Sunday, the DAPL project was dealt a blow when the Army Corps of Engineers did not grant the easement necessary to allow the pipeline to continue across sacred grounds. That’s a wonderful start, and got me thinking about teacher leadership and the lessons that could be learned.
1. Power of the people as community . The people of Standing Rock were not movie stars, or people with money. They were ordinary people who wanted to make a difference in the space in which and protect resources for future generations. They had a clear, simple message everyone listened and spoke about: Water is Life. And there was a spectra of ages in the representative body, from young to old. Unity, however, is a powerful thing, and can withstand attempts to weaken public education. How do we get all those representative voices into our school community regularly, and onboard with a simple message?
2. Get your message out. The Oceti Sakowin group understood how to use media effectively, and reached out to networks of myriad individuals, including clergy members, community members, social justice advocates, the independent press, and youtube. The momentum for stopping DAPL has come from multiple sources, letters to the President and the backing of veterans who came into the camp to stand together. Today, our choices are not limited to one media option or one group of stakeholders, but in the next years, it will be critical to come together to build community and find voices to help share the value of public education. Just like Standing Rock, equity needs a voice.

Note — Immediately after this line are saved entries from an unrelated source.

O in place of one V atom (K12O33Tm4V7, charge +1), loosely relaxed in r2SCAN:
56
Lattice="-5.8718 0 7.4898 -5.8718 0 -7.4898 0 -10.1703 0" pbc="T T T"
O -5.889 -3.51 -7.297
V -5.869 -3.39 -5.647
O -5.861 -1.725 -5.1
O -7.398 -9.282 -5.008
O -4.348 -9.279 -4.999
K -5.881 -6.804 -5.042
O -7.268 -4.177 -4.988
O -4.461 -4.183 -5.015
Tm -5.877 -0.051 -3.776
O -4.7 -6.099 -2.493
K -8.781 -8.464 -2.351
O -5.897 -8.217 -2.407
O -7.144 -6.085 -2.424
K -5.894 -3.475 -2.351
O -8.791 -3.354 -2.403
O -3.003 -3.353 -2.415
O -7.393 -0.879 -2.425
O -4.381 -0.865 -2.4
K -2.987 -8.464 -2.349
O -5.864 -6.78 -1.906
V -8.794 -1.713 -1.79
V -2.976 -1.713 -1.8
O -5.823 -6.748 -0.59
O -8.755 -1.711 -0.137
O -2.973 -1.724 -0.147
K -0.023 -10.046 0.017
K -9.057 -5.068 0.015
K -2.702 -5.004 0.029
K -5.891 -0.233 0.043
O -8.835 -8.463 0.204
O -2.919 -8.481 0.204
O -5.889 -3.304 0.201
V -5.865 -3.386 1.847
V -8.81 -8.478 1.855
V -2.937 -8.479 1.856
K -5.865 -6.817 2.159
O -7.389 -9.296 2.441
O -4.437 -4.226 2.409
K -8.805 -1.666 2.427
K -2.939 -1.664 2.427
O -4.356 -9.288 2.458
O -8.796 -6.843 2.464
O -2.939 -6.84 2.452
O -7.273 -4.235 2.453
O -5.862 -1.789 2.505
Tm -8.766 -5.07 3.711
Tm -2.977 -5.075 3.715
Tm -5.878 -10.155 3.793
O -4.472 -5.956 5.038
O -5.896 -8.394 5.079
O -7.337 -5.959 5.093
K -5.882 -3.354 5.11
O -7.433 -0.912 5.068
O -4.344 -0.903 5.103
V -5.892 -6.76 5.663
O -5.857 -6.752 7.319

O in place of one V atom (K12O33Tm4V7, charge -1), loosely relaxed in r2SCAN:
56
Lattice="-5.8718 0 7.4898 -5.8718 0 -7.4898 0 -10.1703 0" pbc="T T T"
O -5.855 -3.575 -7.366
V -5.874 -3.41 -5.712
O -5.877 -1.745 -5.237
O -4.327 -9.315 -5.061
O -7.301 -4.16 -5.054
O -7.43 -9.306 -5.024
O -4.466 -4.172 -5.017
K -5.878 -6.812 -4.766
Tm -8.815 -5.087 -3.727
Tm -2.929 -5.095 -3.729
Tm -5.866 -0.035 -3.727
O -8.985 -3.288 -2.468
O -7.407 -1.008 -2.495
O -4.328 -1.034 -2.51
O -5.828 -8.652 -2.407
K -8.589 -8.359 -2.366
K -3.097 -8.409 -2.365
O -4.344 -5.876 -2.372
O -7.406 -5.827 -2.415
K -5.881 -3.547 -2.373
O -2.772 -3.328 -2.434
O -5.809 -6.711 -1.765
V -8.845 -1.688 -1.822
V -2.899 -1.712 -1.818
O -5.801 -6.672 -0.521
O -8.775 -1.714 -0.163
O -2.978 -1.706 -0.159
K -5.862 -0.2 -0.052
K -0.024 -9.963 0.011
K -8.98 -5.055 -0.022
K -2.761 -5.082 0.003
O -2.875 -8.478 0.174
O -8.846 -8.448 0.167
O -5.896 -3.181 0.171
V -8.808 -8.488 1.821
V -2.943 -8.491 1.827
V -5.885 -3.374 1.815
K -5.871 -6.788 2.264
O -7.293 -4.253 2.349
O -4.476 -4.249 2.33
O -7.373 -9.304 2.38
O -4.385 -9.303 2.373
O -2.975 -6.862 2.432
K -8.822 -1.704 2.404
K -2.929 -1.704 2.411
O -8.784 -6.867 2.451
O -5.878 -1.806 2.573
Tm -5.872 -10.127 3.771
O -5.881 -8.376 5.058
O -7.269 -5.953 5.091
O -4.495 -5.945 5.082
K -5.871 -3.363 5.069
O -7.394 -0.809 5.105
O -4.347 -0.776 5.108
V -5.876 -6.77 5.722
O -5.87 -6.813 7.39

K in place of one O atom (K13O31Tm4V8, charge +1), loosely relaxed in r2SCAN:
56
Lattice="-5.8718 0 7.4898 -5.8718 0 -7.4898 0 -10.1703 0" pbc="T T T"
V -6.011 -3.287 -5.623
K -5.96 -6.851 -5.414
O -4.424 -9.288 -5.192
O -4.605 -4.155 -5.054
O -7.426 -4.125 -5.112
O -6.001 -1.7 -4.956
O -7.478 -9.192 -4.705
Tm -8.777 -5.146 -3.773
Tm -5.827 -10.132 -3.646
O -7.167 -6.054 -2.597
O -4.215 -0.948 -2.551
O -2.824 -3.38 -2.523
O -8.73 -3.417 -2.402
K -5.807 -3.405 -2.383
K -8.777 -8.583 -2.271
V -5.663 -6.876 -2.267
O -4.186 -5.98 -2.256
O -7.283 -0.974 -2.277
K -2.816 -8.54 -2.225
O -5.66 -8.594 -2.12
V -8.754 -1.773 -1.819
V -2.882 -1.785 -1.831
K -9.794 -4.55 -0.151
O -3.091 -1.88 -0.187
O -8.969 -1.826 -0.171
K -2.85 -4.84 -0.038
K -0.041 -0.25 0.04
K -5.661 -0.208 -0.005
K -7.364 -5.954 0.106
O -5.72 -3.617 0.189
O -0.162 -3.154 0.201
O -2.735 -8.84 0.298
O -8.386 -8.608 0.266
V -5.907 -3.413 1.832
V -8.802 -8.498 1.876
V -2.937 -8.515 1.908
O -8.93 -6.795 2.217
O -3 -6.803 2.238
O -7.377 -4.225 2.271
K -8.835 -1.676 2.398
O -5.969 -1.749 2.375
K -2.999 -1.661 2.397
O -4.425 -9.233 2.476
K -5.737 -6.864 2.454
O -4.596 -4.207 2.64
O -7.5 -9.175 2.802
Tm -8.856 -5.127 3.645
Tm -5.87 -0.033 3.825
O -7.135 -6.1 4.617
O -4.233 -0.965 4.93
O -4.361 -6.108 5.043
K -5.912 -3.414 5.035
O -7.278 -0.977 5.212
O -5.802 -8.509 5.294
V -5.872 -6.792 5.57
O -6.105 -6.319 7.146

3. Give it time. The Sioux nation has been at the site of their protest for months. It takes time to build consensus, relationships, and learn to navigate a maze of paperwork, regulations, and proposals. Teachers do this regularly, but take heart, the time you invest means something. The end goal: empowering students means giving them skills in critical thinking, collaboration, and problem-solving.
4. Celebrate Your Courage . What really helped to push the network over the top was the shift in public perception about DAPL. It was not without risk. Rubber bullets, freezing water cannons, camping in frigid temperatures and standing up to power never is easy. Non-violent resistance focused on leveraging ideas never has been, and is not likely to get easier in the short-term when we discuss the disruptive possibilities of teacher-powered education. The Sioux people were able to celebrate yesterday, but that does not mean the cause is won. They are staying put, at least for now, as they wait in uncertainty for what will happen with a change in administration. Will treaties still be honored? That’s about as certain as next year’s test scores, or funding budget.
But one thing is for sure: democracy has never been a spectator sport, and the time to remain diligent is now, and each day. That’s a lesson worth remembering.